The leaders of the European Parliament’s main parties on Saturday condemned Hungarian Prime Minister Viktor Orban for “openly racist” comments he made about racial mixing.
The group in a statement said Orban’s warning last week against creating “peoples of mixed race” was “unacceptable” and breached the values enshrined in EU treaties.
A European Parliament spokeswoman said the declaration was adopted on Friday with a “very large” majority.
The parliament leaders also urged the European Commission and the European Council to condemn Orban’s statement “in the strongest terms”.

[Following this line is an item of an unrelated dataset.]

# Learned estimates of DFT results for materials that may not exist

ML-HSE06 hybrid DFT predicts that La2O2Se (space group Immm) has a predicted bandgap of 3.61 eV.

ML-DD-r2SCANH with spin-orbit coupling predicts that monoclinic LaAgOPt (space group P2/m) has a predicted bandgap of 0.62 eV.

European Commission chief Ursula von der Leyen, without explicitly mentioning Orban, stressed on Saturday that “all EU member states, including Hungary, have subscribed to global common values” which are “non-negotiable”.

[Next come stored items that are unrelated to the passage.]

# Values estimated by a neural network for real and hypothetical materials

* double perovskite Ca₃TeO₆, antimony-for-tellurium substitution (Sb_Te): ML-DD-RSH-CAM (remark: further charges may be stable) (0/+1) CTL below the CBM 5.38 eV
* RaSi2O2N2 [Pbcn], N vacancy: ML-r2SCAN with HSE06 band edges (remark: further charges may be stable) (0/+1) CTL below the CBM 0.87 eV
* Ba2GeO4 [Pnma], C on O's site: ML-r2SCAN with HSE06 band edges (remark: further charges may be stable) (0/+1) CTL below the CBM 2.64 eV
* Al1 P3 Si1 [Pnma], oxygen-for-phosphorus substitution (O_P): ML-DD-RSH-CAM (remark: further charges may be stable) (0/+1) CTL below the CBM 0.01 eV
* B1 F2 Ga1 O3 Sr1 [P6₃/m], oxygen antisite on the fluorine site (O_F): ML-r2SCAN with HSE06 band edges (remark: further charges may be stable) (0/+1) CTL below the CBM 5.65 eV
* O3 Sn1 Zn1 [R3̄], hydrogen at an interstitial site (Hᵢ): ML-HSE06 (remark: further charges may be stable) (0/+1) CTL below the CBM 0.00 eV
* O26 Si4 Sr3 Ta6 [P6̄2m], samarium-for-strontium substitution (Sm_Sr): ML-HSE06 (remark: further charges may be stable; 4f levels left out) (0/+1) CTL below the CBM 0.01 eV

Of the EU parliament party leaders, only the right-wing European Conservatives and Reformists Group opposed the decision to condemn Orban’s comments, according to a parliament source.
MEPs from Orban’s nationalist Fidesz party have been unaffiliated with any of the major EU parliament groupings since their split from the traditional right-of-centre European People’s Party.
The Hungarian leader’s remarks sparked widespread backlash outside the offices of the EU, including from the International Auschwitz Committee, while the United States called them “inexcusable” and reminiscent of the Nazi era.